PS: I don't have any comments on the Prime Minister's speech. On the subject generally, I will say that Sweden is well recognized in Australia for its gender equality and the social and economic benefits this brings.

TL: What does the Australian Ambassador do on a day to day basis.

PS: It's a very diverse job. The embassy is relatively small and we cover Finland, Estonia, Latvia and Lithuania, but primarily Sweden. My job is to build the relationship, which can include collaboration with Sweden in big international issues, whether Syria, Afghanistan, or the Arab Spring.

Trade and investment work is important as well, and it's quite substantial - about A$3 billion ($3.1 billion) a year both ways, and investment is considerably higher.

There are 150 Swedish companies with a presence in Australia. There are fewer Australian companies here but the presence is growing.

We're working on building up links in areas such as energy efficiency, urban renewal and sustainable living where Sweden has been such a strong leader and Australia is increasingly looking to make similar moves.

We're looking at a marrying up of Swedish expertise with Australian needs, which has a lot of potential.

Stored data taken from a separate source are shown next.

Relaxed structures from a DFT study of HfCl4 adsorbed on chlorinated monoclinic HfO2(-111), with 2.3 terminal Cl and 6.9 bridging Cl per nm²

They can include metastable forms and reference structures, such as a clean host or a free molecule. Learned potentials proposed many of the starting structures, and made any amorphous part.

A slab (Cl28Hf37O60), relaxed in r2SCAN+rVV10 with the first 42 atoms held:
125
Lattice="11.8704 0 0 -4.9449 11.0328 0 0 0 32" pbc="T T F"
Cl 4.511 2.11 5
Cl -1.092 5.788 5.001
Cl 5.171 9.465 5
Cl -0.351 2.509 5.469
Cl 5.913 6.187 5.468
Cl 0.31 9.863 5.469
Cl 7.944 3.608 5.684
Cl 2.34 7.286 5.684
Cl -3.265 10.963 5.684
Cl 7.888 0.628 5.99
Cl 2.283 4.305 5.99
Cl -3.322 7.982 5.99
O 10.39 0.469 7.192
Hf 9.594 2.335 7.177
O 4.785 4.146 7.191
Hf 3.989 6.012 7.177
O -0.821 7.824 7.192
Hf -1.616 9.69 7.177
Hf 3.752 2.41 7.281
Hf -1.853 6.087 7.281
Hf 4.412 9.765 7.281
O 4.139 0.48 7.472
O -1.466 4.158 7.473
O 4.799 7.835 7.473
Hf 6.124 0.074 7.667
Hf 0.519 3.752 7.667
Hf 6.784 7.429 7.666
O 1.78 2.051 7.759
O 8.045 5.729 7.76
O 2.44 9.406 7.759
Hf 0.452 0.42 7.875
Hf 6.717 4.098 7.874
Hf 1.112 7.775 7.874
O 5.896 2.092 8.122
O 0.29 5.77 8.122
O 6.556 9.447 8.122
O -0.585 2.196 8.509
O 5.681 5.873 8.509
O 0.076 9.551 8.509
O 8.383 2.891 8.671
O 2.777 6.569 8.671
O -2.828 10.246 8.671
O 3.758 2.923 9.388
O -1.848 6.597 9.389
O 4.422 10.274 9.39
O 6.624 0.19 9.746
O 1.017 3.867 9.748
O 7.284 7.545 9.746
O 0.228 0.287 9.986
O 6.495 3.968 9.985
O 0.889 7.644 9.985
Hf 5.434 2.035 10.284
Hf -0.168 5.71 10.284
Hf 6.106 9.382 10.277
O 4.192 0.409 10.45
O -1.414 4.085 10.454
O 4.854 7.766 10.453
Hf -0.273 2.314 10.624
Hf 5.993 5.992 10.625
Hf 0.385 9.669 10.622
Hf 8.527 3.477 10.669
Hf 2.922 7.154 10.667
Hf -2.683 10.832 10.669
O 9.671 1.687 10.833
O 4.068 5.37 10.826
O -1.539 9.047 10.826
Hf 8.417 0.063 10.972
Hf 2.823 3.741 10.983
Hf -2.78 7.416 10.985
O 1.754 1.821 11.296
O 8.021 5.495 11.302
O 2.415 9.175 11.293
O 7.234 1.909 11.515
O 1.634 5.586 11.516
O -3.973 9.261 11.518
O 4.495 2.845 11.882
O -1.108 6.525 11.882
O 5.159 10.196 11.884
O -0.129 2.895 12.646
O 6.144 6.586 12.643
O 0.542 10.26 12.64
O 3.239 7.268 12.749
O -2.365 10.941 12.749
O 8.847 3.575 12.751
O 7.98 0.002 13.132
O 2.367 3.678 13.148
O -3.237 7.356 13.152
Hf 1.55 1.678 13.415
Hf 7.814 5.353 13.419
Hf 2.202 9.03 13.413
O 0.209 0.058 13.488
O 6.473 3.737 13.508
O 0.868 7.411 13.507
Hf 7.73 2.023 13.572
Hf 2.128 5.699 13.576
Hf -3.472 9.375 13.579
O 9.713 1.612 13.841
O 4.115 5.301 13.794
O -1.487 8.977 13.793
Hf 5.168 10.713 13.934
Hf 4.501 3.371 13.995
Hf -1.103 7.047 13.996
O 3.468 1.629 14.111
Hf -1.352 3.44 14.144
O -2.133 5.304 14.098
Hf 4.91 7.122 14.137
O 4.117 8.989 14.125
Hf -0.69 10.799 14.136
Cl 5.987 1.467 15.268
Cl 0.377 5.137 15.27
Cl 6.621 8.865 15.27
Cl 0.303 2.15 15.611
Cl 6.58 5.872 15.606
Cl 0.97 9.52 15.606
Cl 8.573 3.289 15.796
Cl 2.973 6.925 15.792
Cl -2.618 10.614 15.795
Cl 9.257 0.012 16.271
Cl 3.783 3.674 16.28
Cl -1.846 7.348 16.274
Cl 6.904 10.559 18.416
Cl 3.316 8.861 18.704
Cl 8.581 1.753 19.065
Hf 4.676 10.707 19.099
Cl 4.981 10.472 21.368

A slab (Cl28Hf37O60), relaxed in r2SCAN+rVV10 with the first 42 atoms held:
125
Lattice="11.8704 0 0 -4.9449 11.0328 0 0 0 32" pbc="T T F"
Cl 4.511 2.11 5
Cl -1.092 5.788 5.001
Cl 5.171 9.465 5
Cl -0.351 2.509 5.469
Cl 5.913 6.187 5.468
Cl 0.31 9.863 5.469
Cl 7.944 3.608 5.684
Cl 2.34 7.286 5.684
Cl -3.265 10.963 5.684
Cl 7.888 0.628 5.99
Cl 2.283 4.305 5.99
Cl -3.322 7.982 5.99
O 10.39 0.469 7.192
Hf 9.594 2.335 7.177
O 4.785 4.146 7.191
Hf 3.989 6.012 7.177
O -0.821 7.824 7.192
Hf -1.616 9.69 7.177
Hf 3.752 2.41 7.281
Hf -1.853 6.087 7.281
Hf 4.412 9.765 7.281
O 4.139 0.48 7.472
O -1.466 4.158 7.473
O 4.799 7.835 7.473
Hf 6.124 0.074 7.667
Hf 0.519 3.752 7.667
Hf 6.784 7.429 7.666
O 1.78 2.051 7.759
O 8.045 5.729 7.76
O 2.44 9.406 7.759
Hf 0.452 0.42 7.875
Hf 6.717 4.098 7.874
Hf 1.112 7.775 7.874
O 5.896 2.092 8.122
O 0.29 5.77 8.122
O 6.556 9.447 8.122
O -0.585 2.196 8.509
O 5.681 5.873 8.509
O 0.076 9.551 8.509
O 8.383 2.891 8.671
O 2.777 6.569 8.671
O -2.828 10.246 8.671
O 3.76 2.921 9.389
O -1.845 6.598 9.388
O 4.419 10.277 9.389
O 6.624 0.19 9.748
O 1.019 3.868 9.748
O 7.284 7.545 9.747
O 0.229 0.289 9.986
O 6.495 3.966 9.986
O 0.89 7.644 9.985
Hf 5.438 2.033 10.284
Hf -0.166 5.71 10.284
Hf 6.097 9.387 10.283
O 4.192 0.409 10.45
O -1.414 4.087 10.451
O 4.852 7.764 10.452
Hf -0.273 2.315 10.622
Hf 5.993 5.993 10.623
Hf 0.388 9.67 10.621
Hf 8.527 3.476 10.668
Hf 2.922 7.154 10.668
Hf -2.682 10.832 10.666
O 9.672 1.691 10.828
O 4.067 5.369 10.828
O -1.538 9.046 10.83
Hf 8.43 0.062 10.983
Hf 2.825 3.739 10.982
Hf -2.78 7.415 10.981
O 1.755 1.82 11.295
O 8.02 5.497 11.296
O 2.415 9.175 11.295
O 7.238 1.908 11.518
O 1.634 5.586 11.518
O -3.972 9.263 11.515
O 4.497 2.844 11.884
O -1.108 6.521 11.884
O 5.157 10.198 11.884
O -0.123 2.906 12.64
O 6.142 6.58 12.643
O 0.537 10.262 12.641
O 8.843 3.586 12.752
O 3.24 7.263 12.752
O -2.366 10.94 12.751
O 7.975 0 13.148
O 2.37 3.678 13.147
O -3.234 7.356 13.144
Hf 1.547 1.679 13.411
Hf 7.812 5.355 13.413
Hf 2.209 9.032 13.412
O 0.208 0.059 13.506
O 6.473 3.735 13.511
O 0.867 7.413 13.507
Hf 7.731 2.022 13.574
Hf 2.126 5.7 13.574
Hf -3.482 9.377 13.565
O 9.716 1.622 13.808
O 4.111 5.299 13.81
O -1.497 8.98 13.818
Hf 4.499 3.369 13.995
Hf -1.106 7.048 13.994
Hf 5.161 10.724 13.995
O 3.465 1.626 14.112
Hf -1.354 3.443 14.135
O -2.142 5.307 14.115
Hf 4.912 7.12 14.138
O 4.123 8.984 14.117
Hf -0.689 10.798 14.134
Cl 5.985 1.467 15.272
Cl 0.378 5.147 15.268
Cl 6.647 8.819 15.257
Cl 0.312 2.17 15.6
Cl 6.579 5.845 15.609
Cl 0.978 9.522 15.601
Cl 8.592 3.258 15.812
Cl 2.986 6.935 15.812
Cl -2.628 10.626 15.81
Cl 3.774 3.659 16.288
Cl -1.823 7.345 16.289
Cl 4.463 11.019 16.294
Cl 7.613 9.008 18.696
Cl -0.588 10.1 18.797
Cl 1.605 1.647 18.898
Hf -2.738 10.544 19.503
Cl -2.763 10.421 21.796

A slab (Cl28Hf37O60), relaxed in r2SCAN+rVV10 with the first 42 atoms held:
125
Lattice="11.8704 0 0 -4.9449 11.0328 0 0 0 32" pbc="T T F"
Cl 4.511 2.11 5
Cl -1.092 5.788 5.001
Cl 5.171 9.465 5
Cl -0.351 2.509 5.469
Cl 5.913 6.187 5.468
Cl 0.31 9.863 5.469
Cl 7.944 3.608 5.684
Cl 2.34 7.286 5.684
Cl -3.265 10.963 5.684
Cl 7.888 0.628 5.99
Cl 2.283 4.305 5.99
Cl -3.322 7.982 5.99
O 10.39 0.469 7.192
Hf 9.594 2.335 7.177
O 4.785 4.146 7.191
Hf 3.989 6.012 7.177
O -0.821 7.824 7.192
Hf -1.616 9.69 7.177
Hf 3.752 2.41 7.281
Hf -1.853 6.087 7.281
Hf 4.412 9.765 7.281
O 4.139 0.48 7.472
O -1.466 4.158 7.473
O 4.799 7.835 7.473
Hf 6.124 0.074 7.667
Hf 0.519 3.752 7.667
Hf 6.784 7.429 7.666
O 1.78 2.051 7.759
O 8.045 5.729 7.76
O 2.44 9.406 7.759
Hf 0.452 0.42 7.875
Hf 6.717 4.098 7.874
Hf 1.112 7.775 7.874
O 5.896 2.092 8.122
O 0.29 5.77 8.122
O 6.556 9.447 8.122
O -0.585 2.196 8.509
O 5.681 5.873 8.509
O 0.076 9.551 8.509
O 8.383 2.891 8.671
O 2.777 6.569 8.671
O -2.828 10.246 8.671
O 3.759 2.921 9.389
O -1.845 6.598 9.388
O 4.42 10.277 9.388
O 6.624 0.19 9.748
O 1.019 3.868 9.747
O 7.284 7.545 9.747
O 0.23 0.29 9.986
O 6.495 3.967 9.985
O 0.889 7.644 9.986
Hf 5.438 2.033 10.284
Hf -0.166 5.71 10.283
Hf 6.098 9.387 10.284
O 4.191 0.409 10.45
O -1.413 4.087 10.452
O 4.852 7.764 10.451
Hf -0.272 2.316 10.623
Hf 5.993 5.992 10.623
Hf 0.387 9.671 10.621
Hf 8.528 3.478 10.667
Hf 2.922 7.153 10.667
Hf -2.683 10.832 10.668
O 9.673 1.692 10.829
O 4.067 5.369 10.828
O -1.538 9.046 10.828
Hf 8.43 0.062 10.981
Hf 2.825 3.739 10.983
Hf -2.783 7.418 10.98
O 1.755 1.82 11.297
O 8.02 5.497 11.296
O 2.415 9.174 11.294
O 7.239 1.909 11.516
O 1.633 5.585 11.518
O -3.972 9.264 11.516
O 4.497 2.843 11.885
O -1.108 6.522 11.883
O 5.157 10.199 11.883
O -0.123 2.905 12.644
O 6.143 6.582 12.643
O 0.538 10.262 12.64
O 8.846 3.587 12.751
O 3.24 7.261 12.751
O -2.366 10.94 12.751
O 7.977 0.001 13.144
O 2.37 3.678 13.149
O -3.234 7.357 13.143
Hf 1.547 1.677 13.414
Hf 7.813 5.355 13.412
Hf 2.21 9.032 13.408
O 0.207 0.058 13.508
O 6.474 3.737 13.508
O 0.869 7.413 13.504
Hf 7.733 2.023 13.571
Hf 2.127 5.699 13.575
Hf -3.479 9.377 13.573
O 9.717 1.623 13.81
O 4.112 5.299 13.809
O -1.492 8.978 13.808
Hf 4.501 3.368 13.995
Hf -1.104 7.047 13.982
Hf 5.16 10.725 13.992
O 3.464 1.628 14.114
Hf -1.353 3.444 14.138
O -2.14 5.308 14.114
Hf 4.912 7.12 14.138
O 4.125 8.983 14.111
Hf -0.692 10.799 14.135
Cl 5.988 1.466 15.262
Cl 0.377 5.154 15.273
Cl 6.643 8.823 15.268
Cl 0.315 2.172 15.608
Cl 6.579 5.845 15.607
Cl 0.979 9.52 15.597
Cl 8.591 3.261 15.812
Cl 2.988 6.937 15.812
Cl -2.631 10.614 15.802
Cl 3.783 3.662 16.289
Cl -1.849 7.348 16.276
Cl 4.435 11.019 16.286
Cl 4.697 0.388 18.439
Cl 0.735 7.787 18.873
Cl -2.885 8.903 19.41
Hf -0.663 9.468 19.602
Cl -0.21 9.858 21.82

A slab (Cl28Hf37O60), relaxed in r2SCAN+rVV10 with the first 42 atoms held:
125
Lattice="11.8704 0 0 -4.9449 11.0328 0 0 0 32" pbc="T T F"
Cl 4.511 2.11 5
Cl -1.092 5.788 5.001
Cl 5.171 9.465 5
Cl -0.351 2.509 5.469
Cl 5.913 6.187 5.468
Cl 0.31 9.863 5.469
Cl 7.944 3.608 5.684
Cl 2.34 7.286 5.684
Cl -3.265 10.963 5.684
Cl 7.888 0.628 5.99
Cl 2.283 4.305 5.99
Cl -3.322 7.982 5.99
O 10.39 0.469 7.192
Hf 9.594 2.335 7.177
O 4.785 4.146 7.191
Hf 3.989 6.012 7.177
O -0.821 7.824 7.192
Hf -1.616 9.69 7.177
Hf 3.752 2.41 7.281
Hf -1.853 6.087 7.281
Hf 4.412 9.765 7.281
O 4.139 0.48 7.472
O -1.466 4.158 7.473
O 4.799 7.835 7.473
Hf 6.124 0.074 7.667
Hf 0.519 3.752 7.667
Hf 6.784 7.429 7.666
O 1.78 2.051 7.759
O 8.045 5.729 7.76
O 2.44 9.406 7.759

TL: What else is on your plate?

An important part of work here and in the entire global network is Australia's bid to join the UN Security Council, with the vote happening on October 18th. Not only to win support for our bid, but to demonstrate Australia's credentials within the UN system and to show what an effective player we would be on the UN Security Council if we're lucky enough to get voted in.

TL: How about the home front. Do you enjoy living in Stockholm?

PS: Stockholm is a beautiful city, especially how the water and nature are so well integrated. The other great thing about Stockholm is the architecture. We don't have buildings that are 800 years old in our city centres back home. Walking through Gamla Stan is a pretty mind-blowing experience. It's also a fantastic city to run in, especially in Gärdet and Djurgården.

TL: Besides running, you're into more organized sports too. Tell me about the football team?”

PS: My sons joined a local Australian rules football league when they were here on a gap year and I played a couple games with them. Now, I'm the match day coach for the Södermalm Football Club.

While it's not exactly the same as Australian rules football with only 9 a side and only 5 Aussies allowed per team on the field, it's been an enjoyable experience. And there's a lot of support, including players' parents, wives, girlfriends and dogs.

While a lot of Swedes may not have originally known much about the game, it's been a great way to meet people and connect with the Australians here.